EXERCISE INSTRUCTIONS: Produce an exact copy of the lines from the line containing "Na 6.926 0.809 11.522" through the last line of the entries below, and only those lines.

──────── GIVEN RECORDS ────────

Relaxed structures: Na2LiPSe4

Films of Na2LiPSe4 with (100) faces were cut to different thicknesses. Each has the bulk's composition, and bare surfaces. The in-plane lattice was held at the bulk's, and all atoms relaxed.

The (100) surface of Na2LiPSe4 (I-4), 3.6 Å film, relaxed in HSE06:
8
Lattice="7.1465 0 0 0 7.8334 0 0 0 15.8677" pbc="T T F"
Se 6.056 3.4 6.523
Se 1.427 0.758 6.847
Li 3.573 0.197 7.934
P 0 2.114 7.934
Na 3.573 3.047 7.934
Na 0 5.908 7.934
Se 5.719 0.758 9.02
Se 1.091 3.4 9.344

The (100) surface of Na2LiPSe4 (I-4), 3.6 Å film, relaxed in PBEsol:
8
Lattice="7.12 0 0 0 7.6196 0 0 0 15.8677" pbc="T T F"
Se 6.028 3.347 6.509
Se 1.434 0.724 6.835
Li 3.56 0.091 7.934
P 0 2.078 7.934
Na 3.56 2.945 7.934
Na 0 5.793 7.934
Se 5.686 0.724 9.033
Se 1.092 3.347 9.359

The (100) surface of Na2LiPSe4 (I-4), 3.6 Å film, relaxed in r2SCAN:
8
Lattice="7.1367 0 0 0 7.801 0 0 0 15.8677" pbc="T T F"
Se 6.049 3.412 6.514
Se 1.436 0.768 6.849
Li 3.568 0.116 7.934
P 0 2.133 7.934
Na 3.568 2.978 7.934
Na 0 5.916 7.934
Se 5.7 0.768 9.019
Se 1.088 3.412 9.353

The (100) surface of Na2LiPSe4 (I-4), 7.1 Å film, relaxed in HSE06:
16
Lattice="7.1465 0 0 0 7.8334 0 0 0 19.4277" pbc="T T F"
Se 0.825 0.431 6.654
Se 6.12 3.52 6.665
P 6.875 1.883 7.878
Na 6.508 6.106 7.917
Na 3.667 3.8 8.331
Li 2.64 0.577 8.397
Se 5.214 0.821 8.937
Se 1.181 2.444 9.514
Se 2.392 6.361 9.914
Se 5.506 4.738 10.49
Li 0.933 4.494 11.03
Na 7.053 7.717 11.097
Na 4.212 2.19 11.511
P 3.845 5.8 11.55
Se 2.748 4.348 12.773
Se 4.6 7.437 12.763

The (100) surface of Na2LiPSe4 (I-4), 7.1 Å film, relaxed in PBEsol:
16
Lattice="7.12 0 0 0 7.6196 0 0 0 19.4277" pbc="T T F"
Se 0.864 0.378 6.649
Se 6.014 3.4 6.628
P 6.822 1.799 7.856
Na 6.691 5.81 8.039
Li 2.678 0.644 8.349
Na 3.614 3.879 8.31
Se 5.197 0.666 8.918
Se 1.156 2.473 9.484
Se 2.404 6.283 9.944
Se 5.483 4.476 10.51
Na 7.066 0.069 11.118
Li 0.882 4.454 11.079
Na 3.989 2.001 11.389
P 3.858 5.608 11.572
Se 2.696 4.188 12.779
Se 4.666 7.209 12.8

The (100) surface of Na2LiPSe4 (I-4), 7.1 Å film, relaxed in r2SCAN:
16
Lattice="7.1367 0 0 0 7.801 0 0 0 19.4277" pbc="T T F"
Se 0.868 0.425 6.637
Se 6.16 3.52 6.684
P 6.905 1.863 7.875
Na 6.615 6.061 7.999
Na 3.655 3.842 8.296
Li 2.683 0.571 8.385
Se 5.241 0.784 8.932
Se 1.219 2.437 9.532
Se 2.35 6.337 9.896
Se 5.464 4.685 10.496
Li 0.885 4.471 11.043
Na 7.05 7.743 11.132
Na 4.09 2.16 11.429
P 3.8 5.764 11.553
Se 4.545 7.42 12.744
Se 2.7 4.326 12.79

The (100) surface of Na2LiPSe4 (I-4), 10.7 Å film, relaxed in HSE06:
24
Lattice="7.1465 0 0 0 7.8334 0 0 0 22.9877" pbc="T T F"
Se 1.59 0.921 6.731
Se 6.32 3.565 6.678
Na 3.678 3.054 7.803
P 0.128 2.059 7.927
Li 3.398 7.8 8.198
Na 0.022 5.851 8.402
Se 5.763 0.692 8.881
Se 1.245 3.042 9.594
Se 4.876 4.566 10.212
Se 2.262 7.094 10.263
Na 0 0.844 11.494
Na 3.573 1.908 11.494
Li 0 4.245 11.494
P 3.573 5.799 11.494
Se 4.884 7.094 12.725
Se 2.27 4.566 12.776
Se 5.901 3.042 13.394
Se 1.384 0.692 14.106
Na 7.125 5.851 14.585
Li 3.749 7.8 14.79
P 7.018 2.059 15.061
Na 3.468 3.054 15.184
Se 5.556 0.921 16.256
Se 0.826 3.565 16.309

The (100) surface of Na2LiPSe4 (I-4), 10.7 Å film, relaxed in PBEsol:
24
Lattice="7.12 0 0 0 7.6196 0 0 0 22.9877" pbc="T T F"
Se 6.262 3.482 6.676
Se 1.511 0.789 6.791
Na 3.646 2.904 7.85
P 0.083 2.005 7.971
Li 3.391 7.449 8.186
Na 0.054 5.756 8.358
Se 5.662 0.678 8.964
Se 1.227 3.018 9.617
Se 4.864 4.422 10.188
Se 2.226 6.945 10.274
Na 0 0.916 11.494
Na 3.56 1.865 11.494
Li 0 4.302 11.494
P 3.56 5.645 11.494
Se 4.894 6.945 12.714
Se 2.256 4.422 12.799
Se 5.893 3.018 13.371
Se 1.458 0.678 14.024
Na 7.066 5.756 14.63
Li 3.729 7.449 14.801
P 7.037 2.005 15.017
Na 3.474 2.904 15.137
Se 5.609 0.789 16.196
Se 0.858 3.482 16.312

The (100) surface of Na2LiPSe4 (I-4), 10.7 Å film, relaxed in r2SCAN:
24
Lattice="7.1367 0 0 0 7.801 0 0 0 22.9877" pbc="T T F"
Se 6.305 3.56 6.676
Se 1.534 0.86 6.751
Na 3.671 2.998 7.829
P 0.104 2.054 7.938
Li 3.381 7.693 8.183
Na 0.02 5.868 8.398
Se 5.699 0.716 8.916
Se 1.243 3.043 9.599
Se 4.86 4.558 10.185
Se 2.235 7.081 10.276
Na 0 0.879 11.494
Na 3.568 1.908 11.494
Li 0 4.279 11.494
P 3.568 5.784 11.494
Se 4.901 7.081 12.711
Se 2.276 4.558 12.802
Se 5.894 3.043 13.389
Se 1.437 0.716 14.071
Na 7.116 5.868 14.589
Li 3.755 7.693 14.805
P 7.033 2.054 15.049
Na 3.466 2.998 15.159
Se 5.603 0.86 16.236
Se 0.832 3.56 16.311

The (100) surface of Na2LiPSe4 (I-4), 14.2 Å film, relaxed in HSE06:
32
Lattice="7.1465 0 0 0 7.8334 0 0 0 26.5478" pbc="T T F"
Se 1.553 0.978 6.732
Se 6.215 3.549 6.698
P 0.048 2.049 7.933
Na 3.591 3.036 7.88
Li 3.339 7.781 8.16
Na 7.093 5.787 8.452
Se 5.696 0.635 8.84
Se 1.105 3.025 9.644
Se 4.799 4.558 10.257
Se 2.248 7.145 10.275
Na 6.95 0.722 11.454
P 3.492 5.805 11.519
Li 6.979 4.186 11.577
Na 3.343 1.921 11.662
Se 2.143 4.528 12.71
Se 4.794 6.963 12.894
Se 5.926 3.047 13.654
Se 1.43 0.611 13.838
Na 0.23 5.837 14.885
Li 3.741 0.269 14.971
P 0.081 1.889 15.029
Na 3.77 4.638 15.093
Se 5.921 0.641 16.29
Se 1.325 3.229 16.273
Se 2.468 6.942 16.904
Se 5.024 4.552 17.708
Na 3.627 1.871 18.096
Li 0.234 3.864 18.387
P 3.526 5.966 18.615
Na 7.129 6.952 18.668
Se 2.02 4.894 19.816
Se 4.505 7.465 19.849

The (100) surface of Na2LiPSe4 (I-4), 14.2 Å film, relaxed in PBEsol:
32
Lattice="7.12 0 0 0 7.6196 0 0 0 26.5478" pbc="T T F"
Se 6.153 3.475 6.748
Se 1.409 0.784 6.846
Na 3.529 2.859 7.944
P 7.093 1.989 8.033
Li 3.309 7.391 8.175
Na 7.094 5.742 8.444
Se 5.533 0.655 8.994
Se 1.078 2.977 9.719
Se 4.77 4.44 10.212
Se 2.208 7.019 10.325
Na 6.926 0.809 11.522
P 3.46 5.637 11.534
Na 3.44 1.854 11.611
Li 6.906 4.229 11.596
Se 2.109 4.328 12.703
Se 4.798 6.768 12.927
Se 5.882 2.959 13.621
Se 1.451 0.518 13.845
Na 0.12 5.663 14.937
Li 3.774 0.42 14.952
P 0.1 1.827 15.014
Na 3.754 4.619 15.026
Se 1.352 3.209 16.222
Se 5.91 0.63 16.335
Se 2.482 6.787 16.829
Se 5.147 4.464 17.554
Na 3.586 1.932 18.103
Li 0.251 3.581 18.373
P 3.587 5.799 18.515
Na 0.031 6.669 18.604
Se 2.151 4.594 19.702
Se 4.527 7.285 19.8

The (100) surface of Na2LiPSe4 (I-4), 14.2 Å film, relaxed in r2SCAN:
32
Lattice="7.1367 0 0 0 7.801 0 0 0 26.5478" pbc="T T F"
Se 6.193 3.546 6.707
Se 1.469 0.891 6.764
Na 3.572 2.971 7.911
P 0.008 2.041 7.956
Li 3.308 7.662 8.149
Na 7.077 5.818 8.458
Se 5.605 0.671 8.895
Se 1.096 3.018 9.658
Se 4.779 4.552 10.232
Se 2.218 7.133 10.296
Na 6.932 0.763 11.468
P 3.478 5.782 11.526
Na 3.363 1.914 11.644
Li 6.955 4.213 11.582
Se 2.138 4.497 12.725
Se 4.805 6.935 12.898
Se 5.9 3.035 13.649
Se 1.431 0.596 13.822
Na 0.205 5.814 14.904
Li 3.75 0.313 14.966
P 0.091 1.882 15.022
Na 3.773 4.664 15.079
Se 5.926 0.652 16.316
Se 1.35 3.233 16.251
Se 2.472 6.919 16.89
Se 5.1 4.571 17.653
Na 3.628 1.917 18.09
Li 0.26 3.761 18.399
P 3.56 5.942 18.592
Na 7.133 6.871 18.637
Se 2.099 4.792 19.784
Se 4.512 7.447 19.84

────────

ANSWER SECTION:
Na 6.926 0.809 11.522
P 3.46 5.637 11.534
Na 3.44 1.854 11.611
Li 6.906 4.229 11.596
Se 2.109 4.328 12.703
Se 4.798 6.768 12.927
Se 5.882 2.959 13.621
Se 1.451 0.518 13.845
Na 0.12 5.663 14.937
Li 3.774 0.42 14.952
P 0.1 1.827 15.014
Na 3.754 4.619 15.026
Se 1.352 3.209 16.222
Se 5.91 0.63 16.335
Se 2.482 6.787 16.829
Se 5.147 4.464 17.554
Na 3.586 1.932 18.103
Li 0.251 3.581 18.373
P 3.587 5.799 18.515
Na 0.031 6.669 18.604
Se 2.151 4.594 19.702
Se 4.527 7.285 19.8

The (100) surface of Na2LiPSe4 (I-4), 14.2 Å film, relaxed in r2SCAN:
32
Lattice="7.1367 0 0 0 7.801 0 0 0 26.5478" pbc="T T F"
Se 6.193 3.546 6.707
Se 1.469 0.891 6.764
Na 3.572 2.971 7.911
P 0.008 2.041 7.956
Li 3.308 7.662 8.149
Na 7.077 5.818 8.458
Se 5.605 0.671 8.895
Se 1.096 3.018 9.658
Se 4.779 4.552 10.232
Se 2.218 7.133 10.296
Na 6.932 0.763 11.468
P 3.478 5.782 11.526
Na 3.363 1.914 11.644
Li 6.955 4.213 11.582
Se 2.138 4.497 12.725
Se 4.805 6.935 12.898
Se 5.9 3.035 13.649
Se 1.431 0.596 13.822
Na 0.205 5.814 14.904
Li 3.75 0.313 14.966
P 0.091 1.882 15.022
Na 3.773 4.664 15.079
Se 5.926 0.652 16.316
Se 1.35 3.233 16.251
Se 2.472 6.919 16.89
Se 5.1 4.571 17.653
Na 3.628 1.917 18.09
Li 0.26 3.761 18.399
P 3.56 5.942 18.592
Na 7.133 6.871 18.637
Se 2.099 4.792 19.784
Se 4.512 7.447 19.84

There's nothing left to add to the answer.